For the best hiking experience, guests should consider hiking at least one of these popular trails in Bryce Canyon.
This short hike is just under one mile, but it is packed with gorgeous sights. Hikers will travel along a stream to get to a mossy overhang. In this area, there is also a small waterfall and a nice, shady place to rest. This hike is suitable for the whole family and should be on every visitor’s itinerary.
At just over a mile, this hike is considered moderately difficult. It leads hikers from Sunset Point down into the Bryce Amphitheater. Hikers will see gorgeous red rock formations, towering Douglas Firs, and a panoramic view of the Bryce Canyon landscape.
This strenuous hike is not for the faint of heart. It is a difficult eight-mile round trip filled with challenging obstacles. This hike is well worth the hard work, though. Hikers will see spectacular views of China Wall, Tower Bridge, and countless hoodoos.
Bryce Canyon is one of the few national parks that allow horseback riding experiences within the park limits. Guests can also enjoy one of the many experiences on the outskirts of the park.
Horseback guides will take guests down into the Bryce Amphitheater. Riders will have to depend on their horse to do the hard work of walking along the rocky landscape.
Though Peek-a-Boo Loop is a very strenuous hike, those who are not equipped for a tough hike can still experience this fascinating trail. By taking this trail on horseback, riders will see all that the heart of the amphitheater has to offer, like the Wall of Windows, without having to do the walking themselves.
Outside of the Park
Beyond park limits, there are many other opportunities to horseback ride. Riders can be guided through meadows, along winding trails, or run their horse in a wide-open space. Experienced riders may even be able to take their horse out without guides to truly get a magical experience.
There are three main places in Bryce Canyon to set up camp. Each one offers an incredible experience in the Bryce wilderness.
North Campground is near the visitor center, Bryce Amphitheater, and the Bryce Canyon Lodge. RV and tent sites fill up quickly, so it is best to reserve a spot as soon as possible.
Near North Campground lies Sunset Campground, which is a large campground with many tent and RV sites. It is surrounded by Ponderosa Pines, which provide inviting shade and beautiful scenery.

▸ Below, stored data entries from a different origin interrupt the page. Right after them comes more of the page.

According to ML-r²SCAN+rVV10, a-As₃Te₆₅Zr₃₂ (remark: a learned potential made the glass) has a density of 5.56 g/cm³. According to ML-r²SCAN+rVV10, amorphous Si72Sr16Al12 oxide (remark: a learned potential made the glass) has a density of 2.71 g/cm³. According to ML-r²SCAN+rVV10, a-Ta₀.₇₈Nb₀.₁₁Ge₀.₁₁O₂.₄₄₅ (remark: a learned potential made the glass) has a density of 6.74 g/cm³. At the ML-r²SCAN+rVV10 level, a-SiAlOxNy (Si:Al = 64:36, O:N = 76:24) (remark: a learned potential made the glass) shows a density of 2.73 g/cm³. According to ML-r2SCAN, amorphous Co71Si9Al20 (remark: a learned potential made the glass) has a density of 7.20 g/cm³. According to ML-r²SCAN+rVV10, amorphous Al56Y16Hf15Zr13 oxide (remark: a learned potential made the glass) has a density of 5.02 g/cm³. At the ML-r2SCAN level, amorphous B₂₇Co₅₈Mo₁₅ alloy (remark: a learned potential made the glass) shows a density of 8.53 g/cm³. According to ML-r²SCAN+rVV10, a-W₀.₅Bi₀.₂₈Ti₀.₂₂O₂.₃₆ (remark: a learned potential made the glass) has a density of 6.28 g/cm³. At the ML-r²SCAN+rVV10 level, amorphous Ti94Al4La2 oxynitride with 50% N (remark: a learned potential made the glass) shows a density of 4.23 g/cm³. According to ML-r2SCAN, amorphous Ta43Cu24Zn14Ti19 (remark: a learned potential made the glass) has a density of 11.59 g/cm³. At the ML-r²SCAN+rVV10 level, a-Sn₀.₇₆Al₀.₁₉In₀.₀₅O₁.₈₈ (remark: a learned potential made the glass) shows a density of 6.15 g/cm³. According to ML-r²SCAN+rVV10, amorphous Zn46K43Sn11 oxide (remark: a learned potential made the glass) has a density of 4.45 g/cm³.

orthorhombic Ca₂BSeS₂ (space group Pnn2) by ML-HSE06 -> ion-clamped dielectric constant 4.8
CaZnSO (space group Fm-3m) by ML-HSE06 -> ion-clamped dielectric constant 4.7
orthorhombic FeGeF₄ (space group Pmn2₁) by ML-HSE06 -> ion-clamped dielectric constant 2.6
tetragonal Ag₂Hg₂GeP₆ (space group P4₁22) by ML-r2SCAN -> ion-clamped dielectric constant 15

Estimates, from a fitted model

# ML-estimated lattice constant [Angstrom]; ML-estimated Debye temperature [K]; ML-estimated melting temperature [kelvin]
rubidium mercury phosphide (Rb4HgP2) (R-3m): 5.814 143 894
intermetallic GdCoPd (F-43m): 7.17 231 1364
zirconium cadmium oxide (Zr0.81Cd0.19O2) (P42/nmc): 4.787 481 2171
Sc2Ag (R-3m): 5.961 292 1376
CeGePd2 (P63/mmc): 4.625 212 1530
YBO4 (I41/amd): 6.76 607 1677
Na2Ni1.68Co0.32TeO6 (P63/mcm): 5.580 424 1442
ZrFe2Ge (Fm-3m): 6.248 471 1857
silver iron chloride (Ag3FeCl4) (P4122): 6.74 170 736
Cu0.02Ag0.98I (F-43m): 6.63 101 733
intermetallic SmIr2Sn2 (I4/mmm): 4.409 215 1919
intermetallic Rh2In (Fd-3m): 5.288 272 1654
platinum bromide (PtBr2) (R-3m): 4.513 123 701
BaScSb (F-43m): 4.798 213 1817
LaGe0.62Pb2.38 (Pm-3m): 4.843 150 1165
intermetallic Mn0.1001Al0.004Fe0.329Co0.567 (Im-3m): 4.709 455 1661
potassium vanadium selenide (KVSe2) (P63/mmc): 3.781 254 1382
intermetallic Ti2CoOs5In2 (P4/mbm): 7.52 314 1916
chromium gallium oxide (Cr0.39Ga1.61O3) (R-3c): 5.472 589 1967
ytterbium copper oxide (Yb2Cu3O6) (R-3c): 6.56 366 1825
Ba2LaOsO6 (Fm-3m): 7.80 335 2224
MnPPd1.32Pt3.68 (P4/mmm): 3.699 250 1485
intermetallic CeIn1.58Cu0.42 (P63/mmc): 7.13 204 1274
Cu4Sr4Si4C4ClO28 (I4/m): 9.16 396 1278
CeB2Rh2Br (I4/mmm): 5.203 318 1714
copper silver carbide (CuAgC2) (P4/mmm): 3.459 288 1022
intermetallic Ho4PdGa12 (Im-3m): 8.75 320 1279
calcium sodium iron arsenide (Ca0.6Na0.4Fe2As2) (I4/mmm): 3.838 272 1408
intermetallic Yb4CdNi (F-43m): 12.10 160 882
Ni2Zn2SF6 (Fd-3m): 8.51 390 1307
Ta3Si (P42/n): 8.38 301 2501
intermetallic Ta3Ga (Pm-3n): 5.274 240 2235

A fitted model's guesses for real and hypothetical materials

monolayer WSi2N4 on CoSi2(111)
functional: ML-r2SCAN+rVV10 with HSE06 band edges
remark: this method failed a lab check
n-type SBH: 1.9 eV

monolayer ZrSe3 on Ta(110)
functional: ML-r2SCAN+rVV10 with HSE06 band edges
remark: this method failed a lab check
n-type SBH: 0.1 eV

monolayer WSi2N4 on TiC(100)
functional: ML-r2SCAN+rVV10 with HSE06 band edges
remark: this method failed a lab check
n-type SBH: 1.4 eV

monolayer ZrS3 on Pb(110)
functional: ML-r2SCAN+rVV10 with HSE06 band edges
remark: this method failed a lab check
n-type SBH: 0.1 eV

Compound & Symmetry & Method & Remark & abs((N_↑ − N_↓)/(N_↑ + N_↓)) at E$_F$ [%] \\
\hline
tetragonal Fe$_2$Be$_2$Zn & I4/mmm & ML-r²SCAN & - & 21 \\
trigonal Pr$_3$Sm$_2$Cr$_2$Co$_6$O$_{20}$ & P$\bar{3}$m1 & ML-PBEsol & 4f moments left out & 73 \\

Within ML-r2SCAN meta-GGA, melt-quenched amorphous La0.76Si0.24O1.62 (remark: a learned potential made the glass) is found to have a static dielectric constant of 21.

The point defect V_S[0] in Ca2SnS3 (P-3m1, trigonal) (S-rich conditions) was studied in ML-HSE06+D3, where its defect formation energy equals 3.8 eV.

The (10-11) surface of SrMg2N2 (P-3m1) (from the bulk band edges) was studied in ML-HSE06 hybrid DFT, where its ionization potential equals 3.2 eV.

Within ML-r2SCAN meta-GGA, ScMgPd (P-62m, hexagonal) is found to have a plasma frequency of 3.4 eV.

Within ML-r2SCAN with HSE06's shift, melt-quenched amorphous Sn0.45Ti0.33Nb0.22O2.11 (remark: a learned potential made the glass; this method failed a lab check) is found to have an estimated Tauc gap of 3.8 eV.

Within ML-r2SCAN meta-GGA, Na6W6O19(SeO3)2 (C2, monoclinic) is found to have a hole mass of 10 m_e.

BrOF3 (101) (P212121, orthorhombic) (from the bulk band edges) was studied in ML-r2SCAN+rVV10, where its ionization potential equals 8.7 eV.

The point defect V_N[0] in Nb4N5 (P63mc, hexagonal) (N-rich conditions) was studied in ML-r2SCAN meta-GGA, where its defect formation energy equals 2.3 eV.

Within ML-HSE06 hybrid DFT, PtMnCr2O6 (R3, rhombohedral) is found to have an electronic permittivity of 7.2.

Cd8ZnBe7O16 (I-4, tetragonal) was studied in ML-r2SCAN meta-GGA, where its estimated band gap equals 1.6 eV.

HfSe2 monolayer in contact with Ti2CCl2 was studied in ML-r2SCAN+rVV10 with HSE06 band edges (remark: this method failed a lab check), where its electron barrier equals 0.2 eV.

Within ML-HSE06 hybrid DFT, ordered CdTe0.8Se0.2 (I-4, tetragonal) is found to have an estimated band gap of 1.5 eV.

crystalline TiZr on amorphous ZrO2 with 7 O/nm² between them was studied in ML-r2SCAN meta-GGA (remark: a learned potential made the glass; this method failed a lab check), where its effective work function equals 3.5 eV.

melt-quenched amorphous silicon magnesium boron oxynitride (Mg/(Si+Mg+B) = 0.35, B/(Si+Mg+B) = 0.1, N/(N+O) = 0.15) was studied in ML-r2SCAN meta-GGA (remark: a learned potential made the glass), where its static dielectric constant equals 6.7.

Within ML-r2SCAN meta-GGA, Fr5SiNiAs2 (210) (Pnma, orthorhombic) is found to have an ionization potential of 1.7 eV.

The (01-12) surface of Hf2V3Ru (R-3m) was studied in ML-r2SCAN meta-GGA, where its work function equals 3.8 eV.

Output of a DFT surrogate (not calculations).

When a lithium-for-cadmium substitution in Ag2CdGeTeSe3 [Cm] is calculated with ML-r2SCAN+rVV10 with HSE06 band edges (remark: further charges may be stable), the E(0/-) - E_VBM is 0.1 eV.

Machine-learning estimates for real and hypothetical materials (not first-principles results).

Within ML-r2SCAN, orthorhombic zirconium diphosphide in Pnma, no. 62 is found to have a reflectance (dip in reflectance) of 45.1 %.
Estimates, from a fitted model

# ML-estimated volume per atom [Å³]; ML-estimated formation enthalpy [eV atom⁻¹]
SrPHO$_4$ (P2$_1$, no. 4): 12.15, -2.71
Ni$_2$RbTe$_3$: 28.0, -0.47
Fe$_3$Co$_5$: 11.61, -0.09
Ba$_4$Al: 50.3, -0.09
NbBAu: 13.17, -0.44
ClF$_3$MnO$_4$Rb$_2$ (P2$_1$/c, no. 14): 17.01, -1.67
Mo6HAu11: 15.57, 0.08
chlorine monoxide (ClO): 21.2, -0.15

ML-DFT-r2SCAN predicts that a (11-20)-oriented rhombohedral AlCdCuO3 surface (R3m, rhombohedral) has an ionization potential (IP) of 4.51 eV. ML-DFT-r2SCAN predicts that a (110)-oriented cubic PbGe26C27 surface (F-43m, cubic) has an ionization potential (IP) of 5.37 eV. ML-r2SCAN+U+rVV10 predicts that the (110) surface of Sr2CaTeO6 (I4/m) has an ionization potential (IP) of 4.63 eV. ML-r2SCAN+rVV10 predicts that a (011)-oriented triclinic SnK2Te2 surface (P-1, triclinic) has an ionization potential (IP) of 3.97 eV. ML-DFT-r2SCAN gives a (110)-oriented orthorhombic TaCsN2 surface (Immm, orthorhombic) an ionization potential (IP) of 3.02 eV. ML-DFT-r2SCAN gives a (013)-oriented orthorhombic Sr3GeO surface (Pnma, orthorhombic) an ionization potential (IP) of 2.03 eV. ML-r2SCAN+U predicts that a (110)-oriented orthorhombic InSm3O6 surface (Cmc2_1, orthorhombic) (remark: 4f levels left out) has an ionization potential (IP) of 5.52 eV. ML-DFT-r2SCAN gives a (01-12)-oriented rhombohedral Th3Sc2N6 surface (R-3c, rhombohedral) an ionization potential (IP) of 3.23 eV.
crystal	space group	system	method	remark	result
tetragonal Hf₂Ni₄Pt₉	I4/m, no. 87	-	ML-r²SCAN	-	formation energy -0.56 eV per atom
tetragonal VAl₄S₄	I-4, no. 82	-	ML-HSEsol	-	estimated band gap 1.43 eV
amorphous SiO2–SrO–TiO2 (87 mol% SiO2, 8 mol% SrO, 5 mol% TiO2)	-	-	ML-r²SCAN+rVV10	a learned potential made the glass	density 2.48 g/cm³
CrGaCoO5	Cc	at 300 K	ML-r²SCAN+U	-	isotopically pure lattice thermal conductivity 16.4 W/(m K)
amorphous Ti₀.₆₁Ta₀.₂Al₀.₁₉O₂.₀₀₅	-	-	ML-r²SCAN+rVV10	a learned potential made the glass	density 4.83 g/cm³
ML SnS₂ on a Cu(111) electrode	-	-	ML-r²SCAN+rVV10 with HSE06 band edges	this method failed a lab check	electron barrier 0.25 eV
monoclinic Sr₃GaTeO₇	Cm, no. 8	-	ML-r²SCAN	-	bulk modulus 104 GPa
P4/mbm Nb₃B₂(100) contact to P-3m1 BaMg₂Sb₂(0001)	-	-	ML-r²SCAN+rVV10 with HSE06 band edges	this method failed a lab check	electron barrier 0.27 eV
triclinic LiYFe₂Zr₂N₆	P-1, no. 2	-	ML-r²SCANh	-	static dielectric constant 31.5
cubic Ba₂InVO₆	Fm-3m, no. 225	Ba-site La	ML-HSE	further charges may be stable	transition level above valence band (+1/0) 2.65 eV
monoclinic Cu₃VO₆	C2/m, no. 12	Cu-site Tl	ML-HSE	further charges may be stable	transition level above valence band (0/-1) 1.36 eV
monoclinic Sr₂ZnTeO₆	C2/m, no. 12	-	ML-r²SCAN	-	static dielectric constant 17.1
Fm-3m Al(100) on Pmn21 Cu2HgSiS4(110)	-	-	ML-r²SCAN+rVV10 with HSE06 band edges	this method failed a lab check	electron barrier 0.47 eV
tetragonal Sn₉C₃N₂	I-4m2, no. 119	-	ML-r²SCAN	-	bulk modulus 56 GPa
tetragonal FeNi₁₁Al₄	I4/mmm, no. 139	-	ML-r²SCAN+rVV10	-	formation energy -0.42 eV per atom
anti-rutile-type Ti₂N(111) with a Co(0001) overlayer	-	-	ML-r²SCAN+rVV10	this method failed a lab check	work of separation 3.45 J/m²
MgBaS6Si2    ML-estimated transverse velocity    2546 m/s

Hg3RbI6Br    ML-estimated transverse velocity    1064 m/s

- Cd4 Mn1 Se1 Te4 (I-4, tetragonal): ML-HSE06 optical permittivity ε_opt 6.79
- Al1 Cu1 Ni1 Ti1 (Pmmm, orthorhombic): ML-r2SCAN Drude plasma energy ħΩ_p 4.23 eV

Backcountry camping can be a thrilling experience. There are a limited number of backcountry campsites, so those wishing to enjoy the joy the camping in the untamed wilderness should reserve a backcountry campsite upon arrival.
There are various Ranger programs throughout the year that help to keep guests engaged and interested in the many amazing features of the park. The following are some of the most popular programs.
Every day, guests can find a Ranger at either Sunset Point or the visitor center who will teach them about the geological history of Bryce Canyon. Rangers will explain which types of geological formations can be found, how the formations were made, and answer questions about Bryce Canyon’s unique geology.
There are many different programs at Bryce Canyon, all of which are family-friendly, but the kid’s programs are specifically tailored for children. Almost every day, the Rangers put on a different program for kids. Guests can look at the kid’s program schedule and sign up for activities at the visitor center.
Full Moon Hikes
On and near full moons each month, guests can take a guided tour under the breathtaking Bryce Canyon night sky. These tours are led by Rangers who have a wealth of knowledge about Bryce Canyon astronomy.
There are a few things visitors should know before heading into the backcountry, like permits that must be obtained and safety measures that should be followed.
The fee for traveling into the backcountry is $5 per person for ages 16 and up. Permits can be purchased at the visitor center from 9 am to one hour before closing.
From Bryce Point to Rainbow Point, which makes up the 22.9-mile-long Under-the-Rim Trail, there are many intersecting trails. These trails are all quite strenuous and should not be attempted by inexperienced hikers.
Dangers of the Backcountry
Steep drops, unkempt trails, lack of water, and many other challenges will arise while hiking and camping in the backcountry. Unprepared hikers could find themselves in a very dangerous situation, so it is important to be fully prepared for everything the backcountry may bring.
The following are some of the most popular festivals in the Bryce Canyon area.
People from all over the world gather in Bryce Canyon to share their mutual love of geology. There is no better place than Bryce Canyon, with its many unique geological wonders, to enjoy this exciting science.
Prairie Dog Festival
The Utah prairie dog is a vital species to the Bryce Canyon ecosystem. During National Parks Week, guests can gather to marvel at these busy, adorable little creatures.
Bryce Canyon has an unbelievable view of the night sky, thanks to the lack of light pollution. Guests will see more stars than they ever knew existed and gain in-depth knowledge of Bryce Canyon astronomy. Guests will be able to use advanced telescopes, star maps, and talk to knowledgeable astronomers.